John Snow Labs Spark-NLP 1.2.6: Improved Serialization Performance

12 Jan 04:45
Compare
Choose a tag to compare

Enhancements

  • #82
    Vivekn Sentiment Analysis improved memory consumption and training performance
    Parameter pruneCorpus is an adjustable value now, defaults to 1. Higher values lead to better performance
    but are meant on larger corpora. tokenPattern params are meant to allow different tokenization regex
    within the corpora provided on Vivekn and Norvig models.
  • #81
    Serialization improvements. New default format (parquet lasted little) is RDD objects. Proved to be lighter on
    heap memory. Also added lazier default values for Feature containers. New application.conf performance tunning
    settings allow to customize whether we want to Feature broadcast or not, and use parquet or objects in serialization.

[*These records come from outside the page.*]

# Predictions of a model fitted to DFT for known or invented materials

Task: estimate the ML-HSE06 + SOC result for Zn0.4375Cd0.5625Se/MgS on Zn0.5Mg0.5S(001) (remark: this method failed a lab check).
Answer: valence band lineup (Zn0.4375Cd0.5625Se measured from MgS) 1.8 eV

Q: What does ML-HSE06 + SOC give for the Al0.6875Ga0.3125As0.5625P0.4375/AlP heterojunction on In0.125Ga0.875As(001) (remark: this method failed a lab check)?
A: The valence band lineup (Al0.6875Ga0.3125As0.5625P0.4375 measured from AlP) is 0.4 eV.

Q: What does ML-HSE06 + SOC give for the InGaAs (In content 31.25%)/In0.4375Ga0.5625As0.875P0.125 heterojunction on GaAs(110) (remark: this method failed a lab check)?
A: The valence band lineup (In0.3125Ga0.6875As measured from In0.4375Ga0.5625As0.875P0.125) is 0.0 eV.

Task: estimate the ML-HSE06 + SOC result for the In0.75Al0.25As0.875Sb0.125/AlGaSb (Al content 6.25%) heterojunction on InP0.875Sb0.125(001) (remark: this method failed a lab check).
Answer: valence band lineup (In0.75Al0.25As0.875Sb0.125 measured from Al0.0625Ga0.9375Sb) -0.7 eV

Q: What does ML-HSE06 + SOC give for the CdSeTe (Te content 18.75%)/MgSTe (Te content 68.75%) heterojunction on Cd0.875Mg0.125Se(110) (remark: this method failed a lab check)?
A: The valence band lineup (CdSe0.8125Te0.1875 measured from MgS0.3125Te0.6875) is 0.2 eV.

Task: estimate the ML-HSE06 + SOC result for the InAsP (P content 87.5%)/AlAsSb (Sb content 87.5%) heterojunction on InAs(001) (remark: this method failed a lab check).
Answer: valence band lineup (InAs0.125P0.875 measured from AlAs0.125Sb0.875) -0.4 eV

Task: estimate the ML-HSE06 + SOC result for Si0.1875Ge0.8125/Si0.125Ge0.875 on Si(001) (remark: this method failed a lab check).
Answer: valence band lineup (Si0.1875Ge0.8125 measured from Si0.125Ge0.875) -0.1 eV

Task: estimate the ML-HSE06 + SOC result for the AlGaAs (Al content 75%)/GaAs heterojunction on GaAs(110) (remark: this method failed a lab check).
Answer: valence band lineup (Al0.75Ga0.25As measured from GaAs) -0.4 eV

Task: estimate the ML-HSE06 + SOC result for the InGaP (In content 18.75%)/GaAs heterojunction on InP(001) (remark: this method failed a lab check).
Answer: valence band lineup (In0.1875Ga0.8125P measured from GaAs) -0.3 eV

Task: estimate the ML-HSE06 + SOC result for the InGaAs (In content 43.75%)/In0.5Al0.5As0.4375P0.5625 heterojunction on In0.375Al0.625As(001) (remark: this method failed a lab check).
Answer: valence band lineup (In0.4375Ga0.5625As measured from In0.5Al0.5As0.4375P0.5625) 0.5 eV

Task: estimate the ML-HSE06 + SOC result for the InN/InAlN (In content 18.75%) heterojunction on GaN(10−10) (remark: this method failed a lab check).
Answer: valence band lineup (InN measured from In0.1875Al0.8125N) 1.0 eV

Task: estimate the ML-HSE06 + SOC result for the GaPSb (Sb content 68.75%)/Al0.3125Ga0.6875As0.625P0.375 heterojunction on In0.5Ga0.5As(110) (remark: this method failed a lab check).
Answer: valence band lineup (GaP0.3125Sb0.6875 measured from Al0.3125Ga0.6875As0.625P0.375) 0.6 eV

Task: estimate the ML-HSE06 + SOC result for the GaAsSb (Sb content 12.5%)/In0.1875Al0.125Ga0.6875As heterojunction on InP(001) (remark: this method failed a lab check).
Answer: valence band lineup (GaAs0.875Sb0.125 measured from In0.1875Al0.125Ga0.6875As) 0.2 eV

Task: estimate the ML-HSE06 + SOC result for the In0.4375Ga0.5625As0.875P0.125/In0.25Al0.375Ga0.375As heterojunction on GaAs(001) (remark: this method failed a lab check).
Answer: valence band lineup (In0.4375Ga0.5625As0.875P0.125 measured from In0.25Al0.375Ga0.375As) 0.2 eV

Q: What does ML-HSE06 + SOC give for the InGaSb (In content 25%)/Hg0.125Cd0.6875Mg0.1875Se heterojunction on InAs(001) (remark: this method failed a lab check)?
A: The valence band lineup (In0.25Ga0.75Sb measured from Hg0.125Cd0.6875Mg0.1875Se) is 1.5 eV.

Q: What does ML-HSE06 + SOC give for the Cd0.25Mg0.75Se0.6875Te0.3125/HgMgSe (Hg content 25%) heterojunction on InP(001) (remark: this method failed a lab check)?
A: The valence band lineup (Cd0.25Mg0.75Se0.6875Te0.3125 measured from Hg0.25Mg0.75Se) is 0.5 eV.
Estimates from a network trained on simulations for materials that may not exist (not calculations)

Crystal & Symmetry & System & Functional & Remark & Result \\
\hline
HfV12Cu18S29 & Pca21 & Mo on V's site, in the growth that favours it most & ML-r2SCAN with HSE06 band edges & further charges may be stable & formation energy with Fermi level in mid gap 0.56 eV \\
ZnP2O6 & C2/c & Li on Zn's site, in the growth that favours it most & ML-r2SCAN with HSE06 band edges & further charges may be stable & formation energy with Fermi level in mid gap -0.42 eV \\
ScOBr (scandium oxybromide) & P4/nmm & Se incorporated on the Br sublattice (SeBr) & an ML model of the study of a defect (r2SCAN, against HSE06's band edges, with one trapped carrier's self-interaction removed) & further charges may be stable & defect's formation energy in mid-gap, under the growth that favours it 0.81 eV \\
InGa3P4 & P-43m & interstitial Li, in the growth that favours it most & ML-r2SCAN with HSE06 band edges & further charges may be stable & formation energy with Fermi level in mid gap 0.56 eV \\
Al₄PbO₈ & C2/m & Pb-on-Al antisite defect (PbAl), under the most favorable growth conditions for the defect & ML-r2SCAN with HSE06 band edges & further charges may be stable & formation energy with Fermi level in mid gap 1.49 eV \\
Cd₄ZnS₅ & R3m & N incorporated on the S sublattice (NS), under the most favorable growth conditions for the defect & ML-r2SCAN with HSE06 band edges & further charges may be stable & formation energy with Fermi level in mid gap 2.84 eV \\
Y3Al5O12 & Ia-3d & interstitial Cl & an ML model of the study of a defect (r2SCAN, against HSE06's band edges) & further charges may be stable & defect's formation energy in mid-gap, under the growth that favours it 6.55 eV \\
CsNaTe & P4/nmm & I incorporated on the Te sublattice (ITe), under the most favorable growth conditions for the defect & ML-r2SCAN+rVV10 with HSE06 band edges & further charges may be stable & formation energy with Fermi level in mid gap -0.48 eV \\
CaMg₂N₂ (calcium magnesium nitride) & P3̄m1 & B incorporated on the N sublattice (BN), under the most favorable growth conditions for the defect & ML-r2SCAN with HSE06 band edges & further charges may be stable & formation energy with Fermi level in mid gap 3.85 eV \\
Lu₃Al₅O₁₂ garnet & - & Al vacancy defect (VAl), under the most favorable growth conditions for the defect & ML-r2SCAN with HSE06 band edges & further charges may be stable & formation energy with Fermi level in mid gap 2.42 eV \\
Sn6S7 & P21/m & Zn on S's site, in the growth that favours it most & ML-r2SCAN with HSE06 band edges & further charges may be stable & formation energy with Fermi level in mid gap 1.78 eV \\
CdHg₂Te₃ & Cc & H interstitial (Hᵢ) & an ML model of the study of a defect (r2SCAN+rVV10, against HSE06's band edges) & further charges may be stable & defect's formation energy in mid-gap, under the growth that favours it 1.34 eV \\
AlGeO₃ & C2/m & C incorporated on the O sublattice (CO), under the most favorable growth conditions for the defect & ML-r2SCAN with HSE06 band edges & further charges may be stable & formation energy with Fermi level in mid gap 5.21 eV \\
zinc-blende magnesium telluride & - & Li interstitial (Liᵢ), under the most favorable growth conditions for the defect & ML-r2SCAN+rVV10 with HSE06 band edges & further charges may be stable & formation energy with Fermi level in mid gap -0.10 eV \\
Zr₃GeO₈ & I4̄2m & Zr-on-Ge antisite defect (ZrGe), under the most favorable growth conditions for the defect & ML-r2SCAN with HSE06 band edges & further charges may be stable & formation energy with Fermi level in mid gap 0.46 eV \\
AlZn₃Sn₂Bi₃Te₁₁ & R3̄m & Mn incorporated on the Sn sublattice (MnSn), under the most favorable growth conditions for the defect & ML-r2SCAN with HSE06 band edges & further charges may be stable & formation energy with Fermi level in mid gap -0.03 eV \\
TlBO₃ & Pnma & H incorporated on the O sublattice (HO), under the most favorable growth conditions for the defect & ML-r2SCAN with HSE06 band edges & further charges may be stable & formation energy with Fermi level in mid gap 0.51 eV \\
Mg₂ZnTe₃ & Cc & F incorporated on the Te sublattice (FTe), under the most favorable growth conditions for the defect & ML-r2SCAN+rVV10 with HSE06 band edges & further charges may be stable & formation energy with Fermi level in mid gap 1.85 eV \\
Al4As3P & Pmm2 & P on Al's site, in the growth that favours it most & ML-r2SCAN+rVV10 with HSE06 band edges & further charges may be stable & formation energy with Fermi level in mid gap 1.95 eV \\
InAlAs2 & I-42d & Rh on Al's site, in the growth that favours it most & ML-r2SCAN+rVV10 with HSE06 band edges & further charges may be stable & formation energy with Fermi level in mid gap 2.49 eV \\
MgMoO₄ (magnesium molybdate) & C2/m & Si interstitial (Siᵢ) & an ML model of the study of a defect (r2SCAN, against HSE06's band edges) & further charges may be stable & defect's formation energy in mid-gap, under the growth that favours it 2.89 eV \\
Mg₂CdSeS₂ & Cmc2₁ & H interstitial (Hᵢ) & an ML model of the study of a defect (r2SCAN+rVV10, against HSE06's band edges) & further charges may be stable & defect's formation energy in mid-gap, under the growth that favours it 1.64 eV \\
AgGaTeSe & I2₁2₁2₁ & O interstitial (Oᵢ) & an ML model of the study of a defect (r2SCAN+rVV10, against HSE06's band edges) & further charges may be stable & defect's formation energy in mid-gap, under the growth that favours it 1.66 eV \\
ScN (scandium mononitride) & Fm3̄m & Zn incorporated on the Sc sublattice (ZnSc), under the most favorable growth conditions for the defect & ML-r2SCAN with HSE06 band edges & further charges may be stable & formation energy with Fermi level in mid gap 2.20 eV \\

John Snow Labs Spark-NLP 1.2.5

08 Jan 22:11
Compare
Choose a tag to compare

Note: Pipelines from 1.2.4 or older cannot be loaded from 1.2.5

New features

  • #70
    Word embeddings parameter for CRF NER annotator
  • #78
    Annotator Features replace spark Params and are now serialized using Kryo and partitioned parquet files, increases performance and smaller memory consumption in Driver for saving and loading pipelines with large corpora. Such features are now also broadcasted for better performance in distributed environments. This enhancement is a breaking change, does not allow to load older pipelines

Bug fixes

  • cb9aa43
    Stemmer was not capable of being deserialized (Implements DefaultParamsReadable)
  • #75
    Sentence Boundary detector was not properly setting bounds

Documentation (thanks @maziyarpanahi)

  • #79
    Typo in code
  • #74
    Bad description

John Snow Labs Spark-NLP 1.2.4

23 Dec 07:07
Compare
Choose a tag to compare

New features

  • c17ddac
    ResourceHelper now allows input files to be read in the shape of Spark Dataset, implicitly enabling HDFS paths, allowing larger annotator input files. Needs to set 'TXTDS' as input format Param to let annotators read this way. Allowed in: Lemmatizer, EntityExtractor, RegexMatcher, Sentiment Analysis models, Spell Checker and Dependency Parser.

Enhancements and progress

  • #64
    EntityExtractor refactored. This annotator uses an input file containing a list of entities to look for inside target text. This annotator has been refactored to be of better use and specifically faster, by using a Trie search algorithm. Proper examples included in python notebooks.
  • 4920e5c
    CRF NER Benchmarking progress. CRF NER Documentation and official release coming soon

Bug fixes

  • Issue #41 <> d3b9086
    Fixed default resources not being loaded properly when using the library through --spark-packages. Improved input reading from resources and folder resources, and falling back to disk, with better error handling.
  • 0840585
    Corrected param names in DocumentAssembler
  • Issue #58 <> 5a53395
    Deleted a left-over deprecated function which was misleading.
  • c02591b
    Added a filtering to ensure no empty sentences arrive to unnormalized Vivekn Sentiment Analysis

Documentation and examples

  • b81e95c
    Added additional resources into FAQ page.
  • 0c3f43c
    Added Spark Submit example notebook with full Pipeline use case
  • Issue #53 <> 20efe4a
    Fixed scala python documentation mistakes
  • 782eb8d
    Typos fix

Other

  • 91d8acb
    Removed Regex NER due to slowness and little use. CRF NER to replace NER.